Maersk had a strong backup strategy, but it excluded one crucial category of system, resulting in disaster. In this video, Mike Chapple explains the importance of building and testing a robust backup strategy.
- [Instructor] The final lesson that we can draw from the Maersk breach is another common one from security incidents: Perform and test backups. When an organization falls victim to a ransomware attack, backups can ensure the rapid recovery of systems and information by restoring them to the state they were in before the attack took place. Backups provide organizations with a fail-safe way to recover their data in the event of a ransomware attack, technology failure, human error, natural disaster, or other circumstances that result in its accidental or intentional deletion or modification.
Backups are a crucial safety net for data-driven businesses. Organizations may back their data up in many different ways. Traditionally, organizations wrote their backup to tape. And this is still a very common practice today; however, tapes are unwieldy to manage, and modern backup approaches often use alternative storage that has become much less expensive over the past few years. For example, some organizations do disk-to-disk backups that write data from the primary disk to special disks set aside for backup purposes.
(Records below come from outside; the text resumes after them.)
Computed values

r2SCAN meta-GGA run on tetragonal AlPO4 in I-4, tetragonal finished: volumetric mass density = 2.186 g cm⁻³, cell length a = 5.008 Å, c-axis lattice parameter = 7.386 Å, avg. NN distance at the Al site (4 neighbors) = 1.736 Å; vs lab value: a = 4.85, c = 6.6 Å (diffraction); AlPO4 (phase not stated): density = 2.59 g/cm³ (298 K, hexagonal)
r2SCAN meta-GGA run on Hf6C5N in P-3m1 finished: volumetric mass density = 12.88 g cm⁻³, average nearest-neighbor distance = 2.282 Å, cell length a = 3.267 Å, avg. NN distance at the Hf site (6 neighbors) = 2.309 Å
DFT (PBEsol) run on WNbC2 in P4/mmm finished: volumetric mass density = 11.78 g cm⁻³, average nearest-neighbor distance = 2.191 Å, cell length a = 3.110 Å, c-axis lattice parameter = 4.383 Å, avg. NN distance at the W site (6 neighbors) = 2.196 Å
DFT (PBEsol) run on monoclinic TaVO5 in Cm, monoclinic finished: volumetric mass density = 5.745 g cm⁻³, average nearest-neighbor distance = 1.791 Å, cell length a = 12.38 Å, b-axis lattice constant = 3.736 Å, c-axis lattice parameter = 3.899 Å, β (conventional cell) = 90.78 °
r2SCAN meta-GGA run on rhombohedral Zn2PBr in R-3m, rhombohedral finished: volumetric mass density = 5.221 g cm⁻³, average nearest-neighbor distance = 2.577 Å, cell length a = 3.760 Å, c-axis lattice parameter = 18.84 Å, avg. NN distance at the P site (6 neighbors) = 2.452 Å
DFT (PBEsol) run on monoclinic K2H2OS in Pm, monoclinic finished: volumetric mass density = 1.855 g cm⁻³, average nearest-neighbor distance = 1.671 Å, cell length a = 3.949 Å, b-axis lattice constant = 4.309 Å, c-axis lattice parameter = 6.839 Å, β (conventional cell) = 99.38 °
r2SCAN meta-GGA run on monoclinic Ga2Al2SnO8 in C2/m, monoclinic finished: volumetric mass density = 5.048 g cm⁻³, average nearest-neighbor distance = 1.839 Å, cell length a = 11.96 Å, b-axis lattice constant = 3.054 Å, c-axis lattice parameter = 9.467 Å, β (conventional cell) = 123.2 °
DFT-LDA run on bcc Ti finished: volumetric mass density = 5.030 g cm⁻³, average nearest-neighbor distance = 2.738 Å, cell length a = 3.162 Å, avg. NN distance at the Ti site (8 neighbors) = 2.738 Å; vs lab value: density = 4.4 g/cm³ (β, bcc, high-temperature phase), a = 3.307 Å (β (bcc), above 900 °C)
DFT (PBE) run on monoclinic Ta2Se5 in P2/m, monoclinic finished: volumetric mass density = 6.239 g cm⁻³, average nearest-neighbor distance = 2.517 Å, cell length a = 5.166 Å, b-axis lattice constant = 5.007 Å, c-axis lattice parameter = 8.204 Å, β (conventional cell) = 108.3 °
DFT (PBEsol) run on CsCl-type LiAg in Pm-3m, cubic finished: volumetric mass density = 6.397 g cm⁻³, average nearest-neighbor distance = 2.685 Å, cell length a = 3.100 Å, avg. NN distance at the Ag site (8 neighbors) = 2.685 Å; vs lab value: density = 5.99 g/cm³ (CsCl type), a = 3.174 Å (cubic)
DFT (PBEsol) run on orthorhombic Pb2ZrTiO6 in Pmm2, orthorhombic, initial structure: Pm finished: volumetric mass density = 7.937 g cm⁻³, average nearest-neighbor distance = 2.033 Å, cell length a = 4.007 Å, b-axis lattice constant = 7.933 Å, c-axis lattice parameter = 4.274 Å, shortest distance between lead and a neighbouring atom = 2.469 Å
rev-vdW-DF2 run on monoclinic Sn4Se5Te3 in Pm, monoclinic finished: volumetric mass density = 5.692 g cm⁻³, average nearest-neighbor distance = 2.777 Å, cell length a = 6.943 Å, b-axis lattice constant = 3.919 Å, c-axis lattice parameter = 13.47 Å, β (conventional cell) = 94.54 °
DFT (PBEsol) run on tetragonal In3P2Sb in I-4m2, tetragonal finished: volumetric mass density = 5.175 g cm⁻³, average nearest-neighbor distance = 2.609 Å, cell length a = 4.310 Å, c-axis lattice parameter = 18.24 Å, avg. NN distance at the P site (4 neighbors) = 2.577 Å
DFT (PBE) run on TaMo3 in P4/mmm finished: volumetric mass density = 11.92 g cm⁻³, average nearest-neighbor distance = 2.757 Å
DFT (PBEsol) run on ZnMn2Se4 in Fd-3m, -1.5% biaxial strain in the (001) plane finished: volumetric mass density = 5.772 g cm⁻³, average nearest-neighbor distance = 2.444 Å, shortest Mn–neighbor distance in the first coordination shell = 2.501 Å, distance from manganese to the furthest atom in its first coordination sphere = 2.539 Å, perpendicular strain ε_⊥ along the (001) normal = 2.044 %
r2SCAN meta-GGA run on tetragonal Pb3STe2 in I4/mmm, tetragonal finished: volumetric mass density = 7.788 g cm⁻³, average nearest-neighbor distance = 3.077 Å, cell length a = 4.514 Å, c-axis lattice parameter = 19.02 Å, avg. NN distance at the Pb site (6 neighbors) = 3.189 Å
DFT (PBE) run on monoclinic Ca2Mg4SbBi3 in Cm, monoclinic finished: volumetric mass density = 5.089 g cm⁻³, average nearest-neighbor distance = 2.994 Å, cell length a = 17.45 Å, b-axis lattice constant = 4.764 Å, c-axis lattice parameter = 8.245 Å, β (conventional cell) = 118.2 °
DFT (PBEsol) run on monoclinic MgCdZn2S4 in Cm, monoclinic finished: volumetric mass density = 3.840 g cm⁻³, average nearest-neighbor distance = 2.364 Å, cell length a = 14.46 Å, b-axis lattice constant = 3.914 Å, c-axis lattice parameter = 6.831 Å, β (conventional cell) = 117.7 °
DFT (PBE) run on trigonal TaSiGe2 in P3m1, trigonal finished: volumetric mass density = 6.313 g cm⁻³, average nearest-neighbor distance = 2.463 Å, cell length a = 3.912 Å, c-axis lattice parameter = 21.10 Å, avg. NN distance at the Ta site (4 neighbors) = 2.556 Å
DFT (PBE) run on monoclinic Zr4Si3Ge in P2/m, monoclinic finished: volumetric mass density = 5.822 g cm⁻³, average nearest-neighbor distance = 2.732 Å, cell length a = 5.009 Å, b-axis lattice constant = 3.965 Å, c-axis lattice parameter = 7.568 Å, β (conventional cell) = 98.06 °
r2SCAN meta-GGA run on pyrochlore Bi2Os2O7, -0.75% (001) biaxial strain finished: volumetric mass density = 10.91 g cm⁻³, average nearest-neighbor distance = 2.066 Å, shortest Os–neighbor distance in the first coordination shell = 1.998 Å, distance from osmium to the furthest atom in its first coordination sphere = 2.003 Å, perpendicular strain ε_⊥ along the (001) normal = 0.709 %
PBE+D3(BJ) run on TlInTe3 in R3m finished: volumetric mass density = 7.720 g cm⁻³, average nearest-neighbor distance = 2.996 Å, cell length a = 4.351 Å, c-axis lattice parameter = 27.63 Å, mean distance between the Te site and its first-shell neighbors = 3.062 Å
PBE+D3(BJ) run on rhombohedral TlInS3 in R3m, rhombohedral finished: volumetric mass density = 6.174 g cm⁻³, average nearest-neighbor distance = 2.612 Å, cell length a = 3.870 Å, c-axis lattice parameter = 25.84 Å, mean distance between the S site and its first-shell neighbors = 2.711 Å
r2SCAN meta-GGA run on MgZn4O5 in P3m1, P3m1 order with 10% unlike pairs finished: volumetric mass density = 5.119 g cm⁻³, average nearest-neighbor distance = 1.973 Å, cell length a = 3.249 Å, c-axis lattice parameter = 25.96 Å
DFT (PBE) run on Ag6SnGe in Pmm2 finished: volumetric mass density = 9.330 g cm⁻³, average nearest-neighbor distance = 2.926 Å, cell length a = 4.831 Å, b-axis lattice constant = 6.045 Å, c-axis lattice parameter = 5.111 Å, avg. NN distance at the Ag site (12 neighbors) = 2.977 Å
DFT (PBEsol) run on Al3AsSb2 in I-4m2 finished: volumetric mass density = 4.080 g cm⁻³, average nearest-neighbor distance = 2.581 Å, cell length a = 4.253 Å, c-axis lattice parameter = 17.97 Å, avg. NN distance at the Al site (4 neighbors) = 2.603 Å
DFT (PBEsol) run on tetragonal LaAgCoGe2 in I-4m2, tetragonal finished: volumetric mass density = 8.098 g cm⁻³, average nearest-neighbor distance = 2.643 Å, cell length a = 4.217 Å, c-axis lattice parameter = 10.40 Å, avg. NN distance at the Ag site (4 neighbors) = 2.494 Å
DFT (PBE) run on cubic BAs, -2.4% (001) biaxial strain finished: volumetric mass density = 5.279 g cm⁻³, average nearest-neighbor distance = 2.062 Å, shortest B–neighbor distance in the first coordination shell = 2.062 Å, distance from boron to the furthest atom in its first coordination sphere = 2.062 Å, perpendicular strain ε_⊥ along the (001) normal = 1.161 %; vs lab value: unstrained BAs (zincblende, F-43m): density = 5.22 g/cm³ (300 K)
DFT (PBEsol) run on NiCo2S4 in Fd-3m, -3% uniaxial strain along [001] finished: volumetric mass density = 5.263 g cm⁻³, average nearest-neighbor distance = 2.149 Å, shortest Co–neighbor distance in the first coordination shell = 2.199 Å, distance from cobalt to the furthest atom in its first coordination sphere = 2.219 Å, average transverse strain = 0.986 %
r2SCAN meta-GGA run on rhombohedral TiMo3 in R-3m, rhombohedral finished: volumetric mass density = 8.899 g cm⁻³, average nearest-neighbor distance = 2.711 Å, cell length a = 8.821 Å, c-axis lattice parameter = 2.789 Å, avg. NN distance at the Ti site (8 neighbors) = 2.730 Å
DFT-LDA run on orthorhombic Cs2PbCdBr6 in Pmm2, orthorhombic finished: volumetric mass density = 5.070 g cm⁻³, average nearest-neighbor distance = 2.940 Å, cell length a = 5.613 Å, b-axis lattice constant = 11.01 Å, c-axis lattice parameter = 5.643 Å, avg. NN distance at the Cd site (3 neighbors) = 2.650 Å
DFT (PBE) run on tetragonal Hg3S2Te in I-4m2, tetragonal finished: volumetric mass density = 7.323 g cm⁻³, average nearest-neighbor distance = 2.658 Å, cell length a = 4.409 Å, c-axis lattice parameter = 18.51 Å, avg. NN distance at the Hg site (4 neighbors) = 2.694 Å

Those backup disks may be in a separate facility, where it would be unlikely that the same physical disaster would affect both the primary and the backup site. Another newer trend in backups is to write backups directly to storage provided by cloud computing vendors, such as Amazon Web Services, Microsoft Azure, or their competitors. This provides great geographic diversity, as the backup data is stored in separately managed facilities, and cloud providers usually perform their own backups of their systems, providing an added layer of protection for customer data.
When performing a backup, there are three primary backup types, and they differ based upon the data that they include. Full backups, as the name implies, include everything on the media being backed up. They make a complete copy of the data. Differential backups supplement full backups and create a copy of only data that has changed since the last full backup. And incremental backups are similar to differential backups but with a small twist. They include only those files that have changed since the most recent full or incremental backup.
Maersk actually did perform backups of almost all of their systems, and those backups were crucial in getting their operations quickly up and running again. But they had omitted one critical category of systems from their backups: domain controllers. The company did not backup their domain controllers because they had 150 of them around the world. Their strategy was that, if they lost one or more domain controllers, they could simply rebuild the server and then sync it with one of their other domain controllers.
That scenario didn't imagine that an attack might wipe out all of the domain controllers simultaneously. On this front, Maersk got lucky. They found one surviving domain controller located in a remote data center in Ghana. This single computer held the link to restoring service at Maersk, and it was connected to a network that didn't have enough bandwidth to transfer the entire domain to other systems. So, Maersk took the old-fashioned approach.
Someone took the hard drive from that system, boarded a flight from Ghana to Nigeria, where they handed off the drive to another employee at the airport. That person then flew back to Europe and used the hard drive to restore Maersk's digital footprint. That was a close call that could have been avoided by testing Maersk's backup strategy. When you plan your own organization's backup strategy, make sure that you've considered the impact of a catastrophic event that affects many systems simultaneously.
Then develop a test plan that leaves you confident that your data is protected.